What the task requires -> The exercise calls for a faithful copy of all the data.

Collected material ->
# # # # #

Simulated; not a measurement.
{"formula": "V2F7", "space_group": "C2/c", "property": "Bader charges", "method": {"name": "r²SCAN+U (U = 1 eV on V), with Bader's analysis of the density", "program": "our DFT code", "known_error": "In our tests on over 100 crystals, our DFT code's and VASP's mean charges of an element differed by 0.01 e in the median, and by about 0.3 e at most, in perchlorates, where our DFT code's match a calculation with all the electrons."}, "notes": ["Sites are numbered by element in the order of the structure's list, and are given only where an element's atoms differ by 0.05 e or more.", "A Bader charge is not an oxidation state: in a salt it's usually smaller, and in an alloy it also counts how the atoms share the space.", "Our own script averages the atoms' charges, and gives any maximum of the density on a bond between two like atoms of a non-metal or metalloid to those atoms.", "The remaining notes are on the crystal's structure and ground state.", "In our tests on five chlorides and bromides, the gap in r²SCAN with a U was up to 1.5 eV too narrow. We have tested no fluoride, whose gap may be several eV too narrow.", "r²SCAN+U can choose the wrong magnetic order, or give one to a crystal that really has none.", "With a U, an order of the d orbitals can distort a crystal far more than it really does."], "structure": {"cell": {"a": 12.975, "b": 6.544, "c": 7.307, "beta": 123.98}, "sites": [["V", "4a", 0, 0, 0], ["V", "4c", 0.25, 0.25, 0], ["F", "4e", 0, 0.0992, 0.25], ["F", "8f", 0.1229, 0.2018, 0.0545], ["F", "8f", 0.1312, 0.1923, 0.6933], ["F", "8f", 0.2098, 0.4932, 0.4532]], "relaxed_in": "r²SCAN+U (U = 1 eV on V)", "starting_structure": "a calculated one from the Materials Project"}, "values": {"mean_charges_e": {"V": 2.31, "F": -0.66}, "charges_of_unlike_sites_e": {"V1": 2.17, "V2": 2.44, "F1": -0.71, "F2": -0.69, "F3": -0.7, "F4": -0.56}, "mean_basin_volumes_Å3": {"V": 7.2, "F": 14.9}}, "ground_state": {"method": "r²SCAN+U", "program": "our DFT code", "energy_above_hull_meV_per_atom": 7, "magnetic_order": "antiferromagnetic"}, "notes_on_the_results": {"notes": ["The basins leave out 8% of the cell, where the density is under 0.001 electrons per bohr³.", "The remaining notes are on the crystal's structure and ground state.", "The crystal's relaxation began in space group Imma with 18 atoms in the primitive cell, and didn't keep that symmetry."]}, "run_times": {"this_property": ["Our DFT code, r²SCAN+U single point with Bader charges (18 atoms, 144 k-points, spin-polarised): 55 s on 16 vCPUs (AMD EPYC)."]}}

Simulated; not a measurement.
{"formula": "ScZrV2Sb2", "space_group": "I4mm", "property": "Mössbauer parameters", "of": {"nucleus": "121Sb"}, "method": {"name": "r²SCAN", "program": "dft", "known_error": "In our tests its isomer shifts missed 16 measured ones by 0.5 mm/s on average, and its quadrupole couplings missed 83 measured ones of various elements, three of them Sb's, by 10% in the median."}, "notes": ["The parameters are for atoms at rest. Velocities are for the γ ray of 37.13 keV. The coupling is eQVzz, for the ground level's tabulated quadrupole moment Q of −543 mb (Stone, IAEA, INDC(NDS)-0833, 2021). A site's number counts its element's sites in the structure's order.", "The hyperfine field rests on the calculated magnetic order, leaves out its orbital and dipolar parts, and isn't given as a value. At Sb in Pd₂MnSb it was 15% too large (Phys. Rev. C 13, OSTI 7362589).", "The isomer shift is against InSb, from the density at the nucleus by a straight line that is fitted to the measured shifts of 16 sites. In our tests that line put InSb itself at +0.47 mm/s, and not at zero. How well it ranks similar crystals hasn't been tested.", "Spin–orbit coupling is left out, which can move the gradients at and beside Sb. In our tests it moved some heavy elements' by next to nothing, and Bi's in Bi₂Se₃ by over half.", "The gradients are those of the magnetic state, whose order, uneven filling of the orbitals or slight distortion can give a site a gradient or an asymmetry that the structure's symmetry forbids.", "The remaining notes are on the crystal's structure and ground state.", "r²SCAN's large moments on V made several metals' volumes over 5% too large in our tests."], "caution": "The crystal's structure or ground state is in some doubt; see the notes after the results.", "structure": {"cell": {"a": 4.009, "c": 14.944}, "sites": [["Sc", "2a", 0, 0, 0], ["Zr", "2a", 0, 0, 0.3454], ["V", "4b", 0, 0.5, 0.1735], ["Sb", "2a", 0, 0, 0.5429], ["Sb", "2a", 0, 0, 0.8042]], "relaxed_in": "r²SCAN", "starting_structure": "a calculated one from the Open Quantum Materials Database"}, "values": {"sites": {"Sb1": {"isomer_shift_mm_per_s": 2.32, "quadrupole_coupling_mm_per_s": -0.82, "Vzz_1e21_V_per_m2": 1.87, "asymmetry": 0, "Vzz_axis": "along c (towards a neighbouring Zr)", "contact_hyperfine_field_T": null}, "Sb2": {"isomer_shift_mm_per_s": 2.5, "quadrupole_coupling_mm_per_s": -0.95, "Vzz_1e21_V_per_m2": 2.17, "asymmetry": 0, "Vzz_axis": "along c (towards a neighbouring Sc)", "contact_hyperfine_field_T": null}}, "mean_isomer_shift_mm_per_s": 2.41}, "ground_state": {"method": "r²SCAN", "program": "dft", "energy_above_hull_meV_per_atom": 32, "magnetic_order": "antiferromagnetic"}, "notes_on_the_results": {"notes": ["At Sb1 the calculation gives a contact hyperfine field of zero.", "At Sb2 the calculation gives a contact hyperfine field of zero.", "By Löwdin's projections, Sb1's valence shell holds 1.52 s and 4.00 p electrons, of which the p orbital along the axis of Vzz holds 1.33 electrons, and the two across it 1.34 each on average; Sb2's valence shell holds 1.48 s and 3.87 p electrons, of which the p orbital along the axis of Vzz holds 1.31 electrons, and the two across it 1.28 each on average. These counts move charge from anions to cations, so they compare only between sites with like neighbours, and to about 0.03 electron. In our tests an imbalance of under 0.2 electron followed the gradient poorly. In a few test crystals an s electron was worth about −19 mm/s of shift, and a p electron +1.", "The remaining notes are on the crystal's structure and ground state.", "Only some starts reach its moments, and DFT often gives such a metal moments that the real one lacks, so this one's may not be real."]}, "run_times": {"this_property": ["r²SCAN single point with electric field gradients, 2 runs (6 atoms, spin-polarised): 80 s (1,728 k-points) and 2.1 min (3,200 k-points) on 16 vCPUs (Intel Xeon).", "r²SCAN single point (6 atoms, 784 k-points, spin-polarised): 52 s on 16 vCPUs (Intel Xeon).", "Together these used 69 vCPU-minutes."]}}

# # # # #

Result of the task ->
Simulated; not a measurement.
{"formula": "V2F7", "space_group": "C2/c", "property": "Bader charges", "method": {"name": "r²SCAN+U (U = 1 eV on V), with Bader's analysis of the density", "program": "our DFT code", "known_error": "In our tests on over 100 crystals, our DFT code's and VASP's mean charges of an element differed by 0.01 e in the median, and by about 0.3 e at most, in perchlorates, where our DFT code's match a calculation with all the electrons."}, "notes": ["Sites are numbered by element in the order of the structure's list, and are given only where an element's atoms differ by 0.05 e or more.", "A Bader charge is not an oxidation state: in a salt it's usually smaller, and in an alloy it also counts how the atoms share the space.", "Our own script averages the atoms' charges, and gives any maximum of the density on a bond between two like atoms of a non-metal or metalloid to those atoms.", "The remaining notes are on the crystal's structure and ground state.", "In our tests on five chlorides and bromides, the gap in r²SCAN with a U was up to 1.5 eV too narrow. We have tested no fluoride, whose gap may be several eV too narrow.", "r²SCAN+U can choose the wrong magnetic order, or give one to a crystal that really has none.", "With a U, an order of the d orbitals can distort a crystal far more than it really does."], "structure": {"cell": {"a": 12.975, "b": 6.544, "c": 7.307, "beta": 123.98}, "sites": [["V", "4a", 0, 0, 0], ["V", "4c", 0.25, 0.25, 0], ["F", "4e", 0, 0.0992, 0.25], ["F", "8f", 0.1229, 0.2018, 0.0545], ["F", "8f", 0.1312, 0.1923, 0.6933], ["F", "8f", 0.2098, 0.4932, 0.4532]], "relaxed_in": "r²SCAN+U (U = 1 eV on V)", "starting_structure": "a calculated one from the Materials Project"}, "values": {"mean_charges_e": {"V": 2.31, "F": -0.66}, "charges_of_unlike_sites_e": {"V1": 2.17, "V2": 2.44, "F1": -0.71, "F2": -0.69, "F3": -0.7, "F4": -0.56}, "mean_basin_volumes_Å3": {"V": 7.2, "F": 14.9}}, "ground_state": {"method": "r²SCAN+U", "program": "our DFT code", "energy_above_hull_meV_per_atom": 7, "magnetic_order": "antiferromagnetic"}, "notes_on_the_results": {"notes": ["The basins leave out 8% of the cell, where the density is under 0.001 electrons per bohr³.", "The remaining notes are on the crystal's structure and ground state.", "The crystal's relaxation began in space group Imma with 18 atoms in the primitive cell, and didn't keep that symmetry."]}, "run_times": {"this_property": ["Our DFT code, r²SCAN+U single point with Bader charges (18 atoms, 144 k-points, spin-polarised): 55 s on 16 vCPUs (AMD EPYC)."]}}

Simulated; not a measurement.
{"formula": "ScZrV2Sb2", "space_group": "I4mm", "property": "Mössbauer parameters", "of": {"nucleus": "121Sb"}, "method": {"name": "r²SCAN", "program": "dft", "known_error": "In our tests its isomer shifts missed 16 measured ones by 0.5 mm/s on average, and its quadrupole couplings missed 83 measured ones of various elements, three of them Sb's, by 10% in the median."}, "notes": ["The parameters are for atoms at rest. Velocities are for the γ ray of 37.13 keV. The coupling is eQVzz, for the ground level's tabulated quadrupole moment Q of −543 mb (Stone, IAEA, INDC(NDS)-0833, 2021). A site's number counts its element's sites in the structure's order.", "The hyperfine field rests on the calculated magnetic order, leaves out its orbital and dipolar parts, and isn't given as a value. At Sb in Pd₂MnSb it was 15% too large (Phys. Rev. C 13, OSTI 7362589).", "The isomer shift is against InSb, from the density at the nucleus by a straight line that is fitted to the measured shifts of 16 sites. In our tests that line put InSb itself at +0.47 mm/s, and not at zero. How well it ranks similar crystals hasn't been tested.", "Spin–orbit coupling is left out, which can move the gradients at and beside Sb. In our tests it moved some heavy elements' by next to nothing, and Bi's in Bi₂Se₃ by over half.", "The gradients are those of the magnetic state, whose order, uneven filling of the orbitals or slight distortion can give a site a gradient or an asymmetry that the structure's symmetry forbids.", "The remaining notes are on the crystal's structure and ground state.", "r²SCAN's large moments on V made several metals' volumes over 5% too large in our tests."], "caution": "The crystal's structure or ground state is in some doubt; see the notes after the results.", "structure": {"cell": {"a": 4.009, "c": 14.944}, "sites": [["Sc", "2a", 0, 0, 0], ["Zr", "2a", 0, 0, 0.3454], ["V", "4b", 0, 0.5, 0.1735], ["Sb", "2a", 0, 0, 0.5429], ["Sb", "2a", 0, 0, 0.8042]], "relaxed_in": "r²SCAN", "starting_structure": "a calculated one from the Open Quantum Materials Database"}, "values": {"sites": {"Sb1": {"isomer_shift_mm_per_s": 2.32, "quadrupole_coupling_mm_per_s": -0.82, "Vzz_1e21_V_per_m2": 1.87, "asymmetry": 0, "Vzz_axis": "along c (towards a neighbouring Zr)", "contact_hyperfine_field_T": null}, "Sb2": {"isomer_shift_mm_per_s": 2.5, "quadrupole_coupling_mm_per_s": -0.95, "Vzz_1e21_V_per_m2": 2.17, "asymmetry": 0, "Vzz_axis": "along c (towards a neighbouring Sc)", "contact_hyperfine_field_T": null}}, "mean_isomer_shift_mm_per_s": 2.41}, "ground_state": {"method": "r²SCAN", "program": "dft", "energy_above_hull_meV_per_atom": 32, "magnetic_order": "antiferromagnetic"}, "notes_on_the_results": {"notes": ["At Sb1 the calculation gives a contact hyperfine field of zero.", "At Sb2 the calculation gives a contact hyperfine field of zero.", "By Löwdin's projections, Sb1's valence shell holds 1.52 s and 4.00 p electrons, of which the p orbital along the axis of Vzz holds 1.33 electrons, and the two across it 1.34 each on average; Sb2's valence shell holds 1.48 s and 3.87 p electrons, of which the p orbital along the axis of Vzz holds 1.31 electrons, and the two across it 1.28 each on average. These counts move charge from anions to cations, so they compare only between sites with like neighbours, and to about 0.03 electron. In our tests an imbalance of under 0.2 electron followed the gradient poorly. In a few test crystals an s electron was worth about −19 mm/s of shift, and a p electron +1.", "The remaining notes are on the crystal's structure and ground state.", "Only some starts reach its moments, and DFT often gives such a metal moments that the real one lacks, so this one's may not be real."]}, "run_times": {"this_property": ["r²SCAN single point with electric field gradients, 2 runs (6 atoms, spin-polarised): 80 s (1,728 k-points) and 2.1 min (3,200 k-points) on 16 vCPUs (Intel Xeon).", "r²SCAN single point (6 atoms, 784 k-points, spin-polarised): 52 s on 16 vCPUs (Intel Xeon).", "Together these used 69 vCPU-minutes."]}}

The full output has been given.